Policymakers landed on the decision despite signs of progress in its most aggressive battle against inflation in 40 years, with inflation in June increasing by 4.8%, the lowest annual rate in over two years, according to the Labor Department.
However, the slowdown still far exceeded the Fed’s 2% target, leading experts unconvinced it would persuade them to halt a potential rate hike in July, CFO Dive previously reported.
Additionally, while the core consumer price index declined last month — contributing to a boost in consumer sentiment regarding the future of the economy — the likelihood of recession has still inched upwards, according to a recent Conference Board report which predicts consumer sentiment will worsen, and, combined with a reduction in housing construction and other factors, push the U.S. economy into recession from Q3 of 2023 to Q1 of 2024.
While the June CPI was “welcome,” it is still “only one report, one month’s data,” Powell said Wednesday in response to questions.
Powell was non-committal about future upcoming rate hikes, with a hike or a hold of the federal funds rate both on the table for the Fed’s September 19-20 meeting depending on economic data, he said. The point of the June pause was to “slow down the decision cycle,” he said, noting that in September there will be two additional CPI reports among other economic data for the Fed to draw upon when making its decision.
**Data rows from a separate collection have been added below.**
Calculated properties

Crystal  Space group  System  Functional  Remark  Result  lab value
Ce₂PdIn₈ intermetallic  P4/mmm, tetragonal  -  PBEsol  -  a 4.653 Å; unit-cell edge length c 12.02 Å; crystallographic density D<sub>x</sub> 8.326 g/cm³; mean nearest-neighbor separation 3.021 Å; d<sub>min</sub>(Ce–first shell) 3.210 Å; longest center-to-vertex distance in the Ce coordination polyhedron 3.714 Å  a = 4.688, c = 12.203 Å (tetragonal Ho2CoGa8 type, single crystal, single-crystal X-ray diffraction)
tetragonal Ga<sub>3</sub>ZnNi<sub>4</sub>La<sub>2</sub>  P-4m2, no. 115  -  LDA  -  DOS near E<sub>F</sub> (about ±0.2 eV) 0.777 states/eV per atom  -
cubic Cu<sub>3</sub>V<sub>4</sub>LuO<sub>12</sub>  Im-3, no. 204  -  r2SCAN  -  ΔH<sub>f</sub> -2.26 eV/atom  -
La2Ni3MnGe4  P-4m2  -  LDA  -  DOS near E<sub>F</sub> (about ±0.2 eV) 0.623 states/eV per atom; highest spin magnetic moment among all atomic sites 2.796 μB  -
rhombohedral tricalcium dibismuthide  R-3c, no. 167  with the lattice vectors of Sr<sub>3</sub>Bi<sub>2</sub>  HSE06  -  theoretical minimum direct energy gap 0.879 eV  -
hexagonal Fe<sub>6</sub>TiGe<sub>4</sub>Si<sub>2</sub>  P6/mmm, no. 191  -  HSE06  -  magnetic moment per atom 0.02 μB/atom  -
tetragonal RuMnCaSi<sub>2</sub>  I-4m2, no. 119  magnetic configuration: parallel  HSE06  -  magnetic moment per atom 0.59 μB/atom  -
tetragonal Ga<sub>3</sub>AgFe<sub>2</sub>  P4/mmm, no. 123  treated as non-magnetic  LDA  doubtful: it includes the strain energy of another functional's geometry  energy difference E − E(FM start) 2.42 meV per Fe atom  -
monoclinic W<sub>6</sub>Mo<sub>2</sub>Nb<sub>2</sub>Ta  Cm, no. 8  under biaxial strain of -2% in the (100) plane  HSE06  -  theoretical bandgap energy 0.00 eV  -
hexagonal MnTiAs  P-62m, no. 189  ++− spin pattern  r2SCAN  -  DOS near E<sub>F</sub> (about ±0.2 eV) 0.571 states/eV per atom; spin polarization near the Fermi level -2.96 %; highest spin magnetic moment among all atomic sites 3.146 μB  -
orthorhombic Freon 13  Cmc2<sub>1</sub>, no. 36  -  LDA  -  atomic volume 13.7 Å³ per atom  -
orthorhombic Bi<sub>2</sub>ZnSrBa  Cmc2<sub>1</sub>, no. 36  -  r2SCAN  -  atomic volume 35.8 Å³ per atom  -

Recent indicators show that economic activity is increasing at a “modest pace,” the Federal Open Market Committee said in a statement Wednesday, citing a “strong and resilient” banking system but that tighter credit conditions are “likely to weigh on economic activity, hiring, and inflation.”
The FOMC is remaining “highly attentive” to inflation risks, it said, noting that “in determining the extent of additional policy firming that may be appropriate to return inflation to 2 percent over time, the Committee will take into account the cumulative tightening of monetary policy, the lags with which monetary policy affects economic activity and inflation, and economic and financial developments.”
The decision to further increase rates comes as the Fed will likely face more challenges as it looks to fully quash inflation, a report by Fannie Mae released last week predicted. Wage gains, low productivity growth and other factors will likely persuade the Fed to hold interest rates “higher-for-longer,” the report predicted.
The U.S. likely won’t return to 2% inflation until at least 2025, Powell said.